Suddenly, any kid with an MBA believed they held the winning lottery ticket in a multistate Powerball game. The ready-to-take-on-the-world confidence they felt was quickly transformed into smugness, thanks in large part to a fawning media that portrayed Internet entrepreneurs as capitalism's saviors. (Remember Time magazine anointing Jeff Bezos as its Man of the Year?) Many new economy pundits scoff at the idea that Internet startups should concern themselves with anything so mundane as making money. It's their long-term potential to change commercial transactions as we know them, they say, that makes these companies so valuable now. No doubt just such an attitude fueled and condoned spending sprees worthy of Imelda Marcos. Internet startups burned through funds like there was no tomorrow. (And for Boo.com, Toysmart and others, there was no tomorrow.) Does anyone remember a single, jillion-dollar-a-second spot for a dotcom from last year's Super Bowl? The concept of building a brand through satisfied customers rather than bizarre commercials apparently is lost on the dotcom crowd.

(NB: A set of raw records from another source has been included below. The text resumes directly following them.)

Hf 2.851 7.176 15.318
O 4.7 7.974 15.274
O 9.201 0.034 15.494
O 0.86 0.408 15.604
Hf 5.24 4.144 15.621
O 9.776 6.099 15.645
O 8.679 2.459 15.732
O 3.251 2.579 15.704
Hf 8.532 4.466 15.808
O 1.333 5.818 15.792
O 6.328 10.804 15.792
O 3.75 10.491 16.049
O 0.624 2.905 16.214
Hf 4.696 1.144 16.621
Hf 10.233 1.372 16.676
Hf 5.58 9.125 16.678
Hf 1.175 9.674 16.791
O 6.836 4.981 16.93
O 7.319 8.194 17.05
O 2.443 8.025 17.153
O 10.67 8.167 17.169
Hf 0.017 6.154 17.3
Hf 2.224 3.332 17.485
O 4.353 4.117 17.468
O 9.764 4.482 17.502
O 10.486 10.647 17.808
O 4.915 7.525 17.966
O 5.98 1.597 18.107
Hf 8.952 8.863 18.146
O 3.451 1.876 18.23
Hf 6.544 6.448 18.29
O 9.406 1.948 18.41
O 1.663 5.086 18.379
O 2.16 10.336 18.357
O 5.044 10.086 18.467
O 7.944 10.509 18.662
O 1.056 2.351 18.841
Hf 3.437 8.627 19.031
Hf 5.179 3.215 19.23
O 8.187 7.204 19.198
Hf 10.19 3.641 19.343
O 10.571 6.071 19.342
Hf 9.65 0.386 19.739
O 5.725 5.287 19.658
Hf 6.338 0.321 19.814
Hf 2.531 0.831 19.78
O 1.634 7.859 19.763
O 9.945 9.14 19.948
O 8.641 4.613 20.237
O 6.823 2.536 20.25
Hf 1.385 5.868 20.32
O 4.564 1.335 20.42
O 0.544 0.207 20.644
O 4.239 7.616 20.643
O 3.031 9.986 20.639
O 4.03 3.844 20.766
O 9.748 2.215 20.854
O 0.484 4.12 20.899
Hf 9.243 6.472 20.908
O 8.098 0.232 21.043
Hf 0.709 9.159 21.111
O 6.012 9.872 21.43
O 2.295 1.979 21.492
Hf 4.646 5.724 21.578
O 0.11 7.003 21.721
Hf 7.691 3.537 21.758
O 8.013 7.744 21.869
Hf 0.424 2.257 21.986
O 2.539 5.954 21.959
O 6.531 5.193 22.171
Hf 4.198 9.206 22.259
Hf 4.161 2.346 22.354
Hf 7.923 9.714 22.4
O 2.075 8.682 22.6
O 10.113 9.539 22.581
O 8.931 5.355 22.716
O 4.066 0.216 22.847
O 6.221 2.467 22.894
O 5.107 7.34 23.065
O 4.172 4.296 23.201
O 8.791 2.801 23.34
Hf 1.545 6.94 23.439
O 0.628 0.793 23.504
Hf 7.231 6.66 23.515
O 0.467 3.391 23.621
O 8.517 0.032 24.032
O 7.229 8.708 24.088
O 3.305 2.119 24.331
Hf 9.705 4.379 24.411
Hf 10.405 10.399 24.419
O 3.987 9.232 24.498
O 6.131 0.286 24.551
Hf 7.321 1.967 24.584
O 0.095 6.003 24.554
O 2.962 6.325 24.692
Hf 4.141 0.213 24.871
O 5.912 5.797 24.868
O 0.62 8.608 24.899
Hf 1.226 2.025 25.067
O 8.548 6.291 25.107
Hf 4.001 4.323 25.175
Hf 4.605 7.387 25.32
O 5.579 3.057 25.745
O 8.242 3.575 25.669
Hf 10.17 7.251 25.847
Hf 7.266 9.989 25.778
O 9.292 9.198 25.907
O 10.791 0.764 25.959
O 10.756 3.286 25.98
O 2.265 3.685 26.027
O 2.394 0.361 26.116
Zn 6.804 4.77 26.269

A periodic cell (Ga20Hf40In20O159Zn20, charge +2), relaxed in r2SCAN:
259
Lattice="11 0 0 0 11 0 0 0 26.3517" pbc="T T T"
O 7.908 1.043 0.044
O 6.078 8.408 0.086
In 1.736 9.341 0.229
O 5.204 0.095 0.472
O 4.372 5.729 0.45
Ga 0.869 4.361 0.724
O 3.449 8.29 0.684
In 9.544 2.166 0.911
O 10.372 5.61 0.85
Zn 5.247 2.033 1.005
O 0.231 7.979 1.114
O 7.647 9.785 1.524
Zn 7.01 7.532 1.584
O 7.2 5.453 1.687
In 4.856 9.585 1.832
In 1.901 1.061 1.921
In 9.716 9.584 1.865
O 0.763 10.312 1.853
O 0.778 2.864 1.992
O 1.849 5.393 1.989
Zn 7.281 0.597 2.066
O 3.678 2.172 2.203
Ga 9.015 5.531 2.226
In 3.652 6.624 2.226
O 6.656 2.428 2.345
O 8.815 7.48 2.302
Ga 0.676 6.805 2.48
O 9.248 3.681 2.639
O 9.273 0.862 2.653
O 5.39 7.765 2.772
O 3.222 10.468 2.838
Zn 2.956 3.797 2.879
Zn 6.22 4.215 2.88
O 2.006 7.848 3.159
O 5.869 10.869 3.411
O 4.539 4.889 3.45
O 10.482 5.953 3.632
Ga 1.638 9.641 3.584
Zn 4.258 0.958 3.713
Zn 8.175 2.456 3.839
In 0.128 3.874 3.789
O 10.372 9.309 3.935
O 1.246 0.635 4.101
O 7.72 5.995 4.524
In 9.164 7.622 4.517
In 10.215 0.392 4.603
O 2.022 4.031 4.587
In 5.851 7.186 4.724
O 3.739 6.844 4.941
Ga 6.863 10.391 4.853
O 6.804 3.278 5.026
O 7.327 8.664 5.003
O 8.193 0.692 5.232
O 10.218 2.646 5.177
O 3.77 1.756 5.392
In 3.718 4.811 5.508
O 2.127 9.472 5.45
Ga 7.311 4.814 5.876
In 2.062 0.644 6.085
Zn 5.461 2.184 6.056
Ga 3.063 8.037 6.112
O 5.697 5.621 6.312
O 6.008 0.107 6.35
O 9.962 7.538 6.478
O 0.002 10.757 6.507
Zn 0.439 8.823 6.741
O 4.795 8.49 6.761
Ga 10.664 3.057 6.913
Ga 7.75 0.985 7.086
O 0.1 4.777 7.375
O 8.364 4.908 7.399
O 1.877 7.466 7.387
O 3.346 4.488 7.533
Ga 4.917 10.161 7.499
O 1.023 1.938 7.596
Ga 9.793 6.111 7.573
O 9.229 2.164 7.745
O 6.476 2.286 7.711
Zn 5.684 6.99 7.701
O 3.202 10.818 7.755
Zn 1.784 5.615 7.914
O 8.493 10.592 8.041
In 10.416 0.395 8.447
O 7.281 7.251 8.739
O 0.669 9.559 8.846
In 7.893 3.455 8.906
Zn 2.041 2.255 9.14
O 5.795 10.416 9.078
Ga 4.22 4.559 9.218
O 4.635 6.44 9.235
O 10.333 6.659 9.315
In 7.614 9.204 9.251
Ga 2.428 10.068 9.273
Zn 5.509 1.4 9.405
O 3.908 2.723 9.6
O 2.466 5.49 9.938
Ga 10.982 8.306 10.022
O 3.696 8.984 10.044
O 7.278 1.878 10.162
O 6.122 4.427 10.165
O 2.099 0.502 10.343
O 10.147 0.929 10.438
Ga 3.25 7.21 10.441
O 9.196 3.957 10.496
O 9.349 8.988 10.54
In 6.362 6.6 10.6
Ga 9.68 5.705 10.766
O 1.246 2.847 10.891
O 1.463 7.917 11.095
O 6.568 8.77 11.104
Ga 5.027 9.881 11.146
O 5.008 0.741 11.27
Ga 1.78 4.512 11.346
In 8.387 0.804 11.478
Zn 6.549 3.142 11.534
Zn 0.612 0.37 11.636
In 3.312 1.856 11.616
O 8.222 6.376 11.655
O 0.159 5.282 11.83
O 4.537 6.757 11.841
O 3.472 4.007 12.111
In 10.324 3.218 12.167
In 8.646 8.495 12.456
O 0.075 9.801 12.631
O 7.309 2.161 12.928
O 4.463 9.51 12.894
Ga 3.764 5.567 12.982
Ga 1.038 8.249 12.951
O 8.043 10.53 13.005
O 10.565 1.441 13.149
O 2.448 0.929 13.264
O 2.188 6.525 13.402
O 10.454 7.322 13.356
O 1.122 3.731 13.607
Zn 8.124 5.91 13.737
Zn 5.699 8.369 13.724
O 9.519 4.471 13.823
O 7.402 7.667 13.86
Zn 10.033 10.636 13.996
Hf 0.298 5.586 14.115
Zn 3.277 10.31 14.134
Hf 1.272 1.967 14.548
Hf 7.157 0.947 14.627
O 1.891 8.74 14.627
O 4.355 5.515 14.704
O 5.383 2.208 15.19
O 7.297 4.872 15.191
Hf 3.054 7.216 15.386
O 8.679 10.789 15.417
O 0.417 0.201 15.495
O 4.8 8.189 15.47
Hf 5.552 4.156 15.552
O 8.193 2.276 15.727
O 5.866 10.787 15.739
O 1.666 5.693 15.801
O 10.162 5.896 15.82
O 2.667 2.505 15.929
O 10.825 2.689 15.888
O 3.059 10.713 16.018
Hf 9.126 4.15 16.061
Hf 9.734 1.07 16.549
Hf 4.396 1.083 16.678
Hf 1.229 9.732 16.741
O 7.529 7.761 16.955
Hf 5.994 9.081 16.998
O 10.743 8.203 17.081
O 2.386 7.904 17.165
O 5.404 4.449 17.431
Hf 0.5 6.34 17.391
Hf 1.691 3.286 17.577
O 10.834 4.286 17.626
O 8.235 4.672 17.783
O 10.264 10.556 17.806
O 5.852 1.567 18.046
O 5.144 7.568 18.109
Hf 8.994 8.692 18.149
O 9.216 1.927 18.314
O 3.415 2.273 18.331
Hf 6.763 6.156 18.291
O 7.465 10.059 18.285
O 4.79 10.189 18.363
O 2.032 10.311 18.408
O 2.056 5.13 18.528
O 0.906 1.95 18.764
Hf 3.489 8.574 19.067
Hf 5.202 3.254 19.228
Hf 9.761 3.723 19.267
O 10.555 6.185 19.279
O 8.116 7.223 19.333
Hf 6.291 0.314 19.707
Hf 9.854 0.422 19.683
O 1.656 7.8 19.724
Hf 2.551 0.842 19.778
O 5.778 5.334 19.799
O 9.991 9.121 19.916
O 6.824 2.542 20.221
O 4.563 1.304 20.405
O 8.53 4.758 20.411
Hf 1.36 5.799 20.351
O 3.017 9.965 20.625
O 8.144 0.076 20.684
O 0.587 0.201 20.721
O 0.328 4.098 20.699
O 4.232 7.652 20.706
O 9.702 2.2 20.779
O 4.12 3.847 20.823
Hf 9.257 6.589 20.963
Hf 0.764 9.127 21.088
O 2.265 2.064 21.413
O 6.001 9.959 21.411
Hf 4.643 5.75 21.625
O 0.135 7.048 21.744
Hf 7.553 3.601 21.81
Hf 0.378 2.316 21.917
O 7.987 7.817 21.897
O 2.512 5.928 21.974
O 6.489 5.237 22.315
Hf 4.198 9.239 22.285
Hf 7.917 9.786 22.337
Hf 4.133 2.365 22.361
O 10.103 9.584 22.536
O 2.096 8.691 22.603
O 8.918 5.508 22.795
O 4.032 0.245 22.85
O 6.173 2.464 22.899
O 5.097 7.407 23.11
O 4.146 4.316 23.235
O 8.743 2.882 23.291
O 0.597 0.863 23.462
O 0.432 3.456 23.548
Hf 1.537 6.965 23.461
Hf 7.231 6.746 23.576
O 8.514 0.131 23.945
O 7.245 8.805 24.065
O 3.272 2.14 24.318
Hf 9.689 4.431 24.393
Hf 10.389 10.446 24.369
O 3.962 9.281 24.522
O 6.122 0.331 24.571
Hf 7.324 2.001 24.596
O 0.08 6.045 24.575
O 2.95 6.351 24.705
Hf 4.13 0.257 24.884
O 5.895 5.86 24.911
O 0.614 8.648 24.877
Hf 1.209 2.067 25.027
Hf 3.995 4.36 25.203
O 8.514 6.362 25.194
Hf 4.575 7.43 25.345
O 8.231 3.62 25.638
O 5.569 3.085 25.749
Hf 7.267 10.029 25.773
O 10.798 0.795 25.926
O 10.742 3.332 25.937
Hf 10.164 7.303 25.859
O 9.293 9.261 25.875
O 2.253 3.708 26.021
O 2.388 0.41 26.122
Zn 6.822 4.816 26.264

A periodic cell (Ga20Hf40In20O159Zn20, charge +2), relaxed in r2SCAN:
259
Lattice="11 0 0 0 11 0 0 0 26.3517" pbc="T T T"
O 7.869 1.002 0.059
O 6.072 8.362 0.11
In 1.746 9.284 0.244
O 4.402 5.692 0.439
O 5.209 0.052 0.46
Ga 0.884 4.353 0.729
O 3.461 8.243 0.691
O 10.35 5.57 0.817
In 9.477 2.158 0.89
Zn 5.264 1.996 1.002
O 0.227 7.935 1.124
O 7.641 9.75 1.538
Zn 7.001 7.511 1.623
O 7.214 5.429 1.68
In 4.853 9.554 1.836
O 0.764 10.286 1.849
In 1.908 1.039 1.905
In 9.713 9.552 1.856
O 0.888 2.905 2.046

It seems that many investors and entrepreneurs wholeheartedly bought into the idea that the Internet speeds up everything. And it does speed up business processes such as procurement, purchasing, ordering and shipping. But what it doesn't speed up is due diligence. Companies that hope to succeed long-term need to study the market, attract a loyal clientele, groom seasoned management and make sound alliances. While any one of these tasks can be rushed without adverse effects, rush them all, and you're sowing the seeds of disaster. If you're dead set on becoming a multimillionaire by next Tuesday, you'll probably be on the unemployment line by this coming Monday.

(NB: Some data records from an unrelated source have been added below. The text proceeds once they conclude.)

O 3.541 4.863 10.819
O 10.406 7.214 10.817
O 6.116 9.559 10.82
Si 0.679 1.641 11.416
Si 7.493 3.988 11.378
Si 3.254 6.337 11.416
Si 10.102 8.699 11.378
Si 5.828 11.039 11.397
O 8.846 4.574 12.033
O 2.053 2.18 12.08
O 4.612 6.88 12.113
O 11.452 9.278 12.053
O 7.184 11.585 12.074
O 6.292 3.897 12.444
O 8.89 8.618 12.432
O 10.612 1.57 12.503
O 2.034 6.255 12.47
O 4.624 10.932 12.48
O 9.578 11.689 13.113
O 11.202 4.593 13.19
O 4.368 2.3 13.302
O 6.971 7.038 13.286
O 2.645 9.307 13.288
Si 7.081 0.185 13.399
Si 9.633 4.878 13.407
Si 2.775 2.526 13.49
Si 5.381 7.213 13.494
Si 1.062 9.59 13.454
Si 1.493 5.265 13.63
Si 8.422 7.653 13.644
Si 4.087 9.934 13.621
Si 10.033 0.59 13.654
Si 5.81 2.938 13.658
O 6.852 1.715 13.844
O 9.456 6.43 13.816
O 2.55 4.08 13.882
O 5.131 8.76 13.92
O 12.002 11.129 13.885
O 9.082 3.929 14.617
O 11.627 8.604 14.636
O 7.49 10.986 14.626
O 2.163 1.696 14.727
O 4.844 6.226 14.657
H 2.336 0.757 14.848
H 8.174 4.05 14.933
H 10.714 8.713 14.945
F 3.961 10.808 14.944
H 9.593 2.287 15.016
O 5.889 3.782 15.034
H 5.497 4.683 14.976
O 1.342 6.076 15.026
H 1.032 7.006 14.972
O 8.53 8.494 15.022
H 8.127 9.385 14.998
O 9.82 1.34 15.052
H 7.201 11.441 15.421
H 4.673 6.57 15.573
H 2.025 5.437 16.466
H 2.869 4.266 17.037
F 4.337 6.813 17.075
O 2.578 5.163 17.233
H 3.629 6.113 17.215

A slab (FH19O69Si30), relaxed in r2SCAN+rVV10 with the first 50 atoms held:
119
Lattice="11.1211 0 0 0.9374 11.7659 0 0 0 25" pbc="T T F"
O 2.27 1.44 6
O 9.13 3.794 6
O 4.869 6.147 6
O 11.729 8.5 6
O 7.468 10.853 6
H 9.507 0.821 6.15
H 1.326 1.627 6.058
H 5.245 3.174 6.15
H 8.186 3.98 6.058
H 0.985 5.527 6.15
H 3.925 6.333 6.058
H 7.845 7.88 6.15
H 10.785 8.686 6.058
H 3.584 10.234 6.15
H 6.524 11.04 6.058
O 10.154 1.363 6.607
O 5.893 3.716 6.607
O 1.633 6.069 6.607
O 8.493 8.422 6.607
O 4.232 10.776 6.607
Si 2.844 0.477 7.166
Si 9.704 2.83 7.166
Si 5.443 5.183 7.166
Si 1.182 7.536 7.166
Si 8.042 9.889 7.166
O 4.239 1.069 7.729
O 11.099 3.422 7.729
O 6.838 5.776 7.729
O 2.577 8.129 7.729
O 9.437 10.482 7.729
O 1.736 0.404 8.335
O 8.596 2.757 8.335
O 4.335 5.111 8.335
O 11.195 7.464 8.335
O 6.935 9.817 8.335
O 6.589 1.14 8.897
O 2.328 3.493 8.897
O 9.188 5.846 8.897
O 4.928 8.199 8.897
O 11.788 10.553 8.897
Si 5.005 1.33 9.123
Si 0.744 3.684 9.123
Si 7.604 6.037 9.123
Si 3.343 8.39 9.123
Si 10.203 10.743 9.123
Si 8.002 1.723 9.425
Si 3.741 4.076 9.425
Si 10.601 6.429 9.425
Si 6.34 8.782 9.425
Si 2.079 11.135 9.425
O 4.746 2.835 9.65
O 0.484 5.19 9.649
O 9.005 0.482 9.65
O 7.341 7.542 9.655
O 3.084 9.896 9.653
O 4.446 0.284 10.226
O 0.21 2.636 10.231
O 7.067 4.988 10.221
O 2.797 7.348 10.224
O 9.622 9.689 10.198
O 0.937 0.151 10.821
O 7.808 2.505 10.82
O 3.555 4.868 10.814
O 10.388 7.214 10.814
O 6.108 9.559 10.819
Si 0.692 1.642 11.411
Si 7.52 3.988 11.399
Si 3.204 6.33 11.405
Si 10.022 8.68 11.386
Si 5.805 11.034 11.402
O 2.084 2.183 12.034
O 8.872 4.54 12.1
O 11.329 9.261 12.135
O 7.146 11.571 12.113
O 4.518 6.898 12.168
O 6.291 3.911 12.436
O 1.932 6.214 12.387
O 8.751 8.547 12.373
O 10.647 1.584 12.521
O 4.577 10.923 12.457
O 9.574 11.717 13.064
O 4.384 2.292 13.317
O 2.579 9.31 13.269
Si 7.084 0.211 13.396
O 11.182 4.648 13.423
O 6.866 7.001 13.428
Si 2.787 2.534 13.456
Si 9.594 4.891 13.506
Si 0.999 9.586 13.495
Si 10.019 0.607 13.649
Si 5.277 7.218 13.557
Si 4.015 9.95 13.606
Si 5.817 2.956 13.654
Si 1.528 5.291 13.661
Si 8.333 7.656 13.661
O 6.879 1.749 13.822
O 2.598 4.1 13.797
O 9.381 6.451 13.855
O 5.051 8.777 13.944
O 11.961 11.13 13.913
O 2.119 1.719 14.669
O 9.002 3.957 14.705
O 11.628 8.603 14.704
O 7.516 11.048 14.661
H 2.314 0.792 14.835
O 4.739 6.253 14.756
F 3.874 10.836 14.919
O 9.761 1.351 15.043
H 9.531 2.298 15.023
O 5.929 3.793 15.035
H 8.069 4.042 14.958
O 1.722 6.173 15.007
H 3.794 6.273 14.989
H 1.277 7.044 15.024
O 8.502 8.558 14.992
H 10.7 8.643 14.986
H 8.112 9.456 14.957
H 5.477 4.661 15.061
H 7.418 11.518 15.495

A slab (F2H20O69Si30), relaxed in r2SCAN+rVV10 with the first 50 atoms held:
121
Lattice="11.1211 0 0 0.9374 11.7659 0 0 0 25" pbc="T T F"
O 2.27 1.44 6
O 9.13 3.794 6
O 4.869 6.147 6
O 11.729 8.5 6
O 7.468 10.853 6
H 9.507 0.821 6.15
H 1.326 1.627 6.058
H 5.245 3.174 6.15
H 8.186 3.98 6.058
H 0.985 5.527 6.15
H 3.925 6.333 6.058
H 7.845 7.88 6.15
H 10.785 8.686 6.058
H 3.584 10.234 6.15
H 6.524 11.04 6.058
O 10.154 1.363 6.607
O 5.893 3.716 6.607
O 1.633 6.069 6.607
O 8.493 8.422 6.607
O 4.232 10.776 6.607
Si 2.844 0.477 7.166
Si 9.704 2.83 7.166
Si 5.443 5.183 7.166
Si 1.182 7.536 7.166
Si 8.042 9.889 7.166
O 4.239 1.069 7.729
O 11.099 3.422 7.729
O 6.838 5.776 7.729
O 2.577 8.129 7.729
O 9.437 10.482 7.729
O 1.736 0.404 8.335
O 8.596 2.757 8.335
O 4.335 5.111 8.335
O 11.195 7.464 8.335
O 6.935 9.817 8.335
O 6.589 1.14 8.897
O 2.328 3.493 8.897
O 9.188 5.846 8.897
O 4.928 8.199 8.897
O 11.788 10.553 8.897
Si 5.005 1.33 9.123
Si 0.744 3.684 9.123
Si 7.604 6.037 9.123
Si 3.343 8.39 9.123
Si 10.203 10.743 9.123
Si 8.002 1.723 9.425
Si 3.741 4.076 9.425
Si 10.601 6.429 9.425
Si 6.34 8.782 9.425
Si 2.079 11.135 9.425
O 9.01 0.484 9.647
O 4.743 2.835 9.652
O 0.48 5.186 9.654
O 7.346 7.544 9.652
O 3.084 9.898 9.659
O 4.473 0.273 10.213
O 0.208 2.616 10.217
O 7.052 4.985 10.209
O 2.778 7.35 10.219
O 9.658 9.696 10.221
O 0.998 0.144 10.842
O 7.795 2.503 10.819
O 3.548 4.874 10.811
O 10.391 7.213 10.814
O 6.087 9.551 10.817
Si 0.689 1.647 11.416
Si 7.497 3.987 11.391
Si 3.173 6.329 11.405
Si 10.035 8.673 11.407
Si 5.725 11.009 11.419
H 3.575 11.096 11.929
O 2.066 2.212 12.041
O 8.846 4.545 12.087
O 4.468 6.917 12.18
O 11.336 9.208 12.206
O 7.013 11.467 12.262
O 6.27 3.919 12.431
O 1.9 6.186 12.382
O 8.748 8.549 12.374
O 4.421 10.974 12.382
O 10.635 1.545 12.508
O 9.519 11.718 12.994
O 4.359 2.342 13.336
Si 7.047 0.187 13.433
O 11.128 4.643 13.411
O 6.824 7.021 13.372
Si 2.76 2.542 13.478
Si 9.544 4.89 13.505
Si 9.949 0.597 13.629
Si 5.239 7.179 13.567
Si 8.288 7.658 13.645
Si 5.811 2.96 13.654
Si 1.469 5.291 13.668
O 2.417 9.196 13.667
Si 0.831 9.537 13.661
O 6.856 1.741 13.787
O 2.525 4.094 13.853
O 9.321 6.445 13.862
O 11.852 11.111 13.97
O 4.966 8.691 14.096
O 2.107 1.659 14.65
O 8.941 3.955 14.695
O 4.743 6.129 14.718
Si 3.638 9.35 14.694
H 2.368 0.741 14.776
O 11.306 8.613 14.83
O 7.617 11.085 14.785
H 8.004 4.036 14.948
O 9.646 1.362 15
H 9.422 2.312 14.972
O 5.984 3.776 15.043
O 1.619 6.185 15.008
H 3.83 6.182 15.045
O 8.416 8.547 14.991
H 10.357 8.654 15.049
H 8.048 9.458 14.971
H 5.52 4.638 15.084
H 1.103 7.007 15.092
F 3.914 10.837 15.142
H 7.736 11.562 15.611
F 3.257 8.607 16.033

All the mumbo jumbo about brands, business models and value chains obscured a sober but obvious lesson. Money--as in positive cash flow--does matter. Now that layoffs and plummeting--yet more realistic--stock prices are hitting dotcoms where they live, the philosophy of Benjamin Graham, Warren Buffett and their value-focused ilk will hopefully take hold again. I, for one, will be ecstatic if the instant gratification attitude that typifies the Internet crowd gives way to a long-term perspective that's less hectic and less concerned with daily stock prices. A little humility can go a long way.
I've not given up on the dotcom economy. Those companies that can weather some belt-tightening and accept the idea that successful businesses need to be nurtured over time will do quite well for themselves. Of course, today it may not be as easy to recruit hot young things with stock option dreams. But even some dotcom executives recognize that a fall to earth is a good thing in the long run. Greg Bott, chief technology officer of INC2inc, an online marketplace for the food industry, has the right philosophy on HR matters. In a recent conversation, I asked Greg if the shakeout among e-commerce companies was making recruiting more difficult. While he admitted that the going was tough, he liked the idea that the candidates he talked to wanted to work for the company primarily because of the work itself, not because they could cash in and walk away with a handsome bundle in 18 months.
Hopefully that same philosophy will strike a chord among those dotcom high-fliers who now find themselves pounding the pavement. While hitting pay dirt before 30 is nice, the rest of us have learned to find contentment through a job mastered over time. In the end, this is not a bad way to be.
Welcome to the ranks of people like me--ants not grasshoppers--who grow their retirement nest eggs one decade at a time.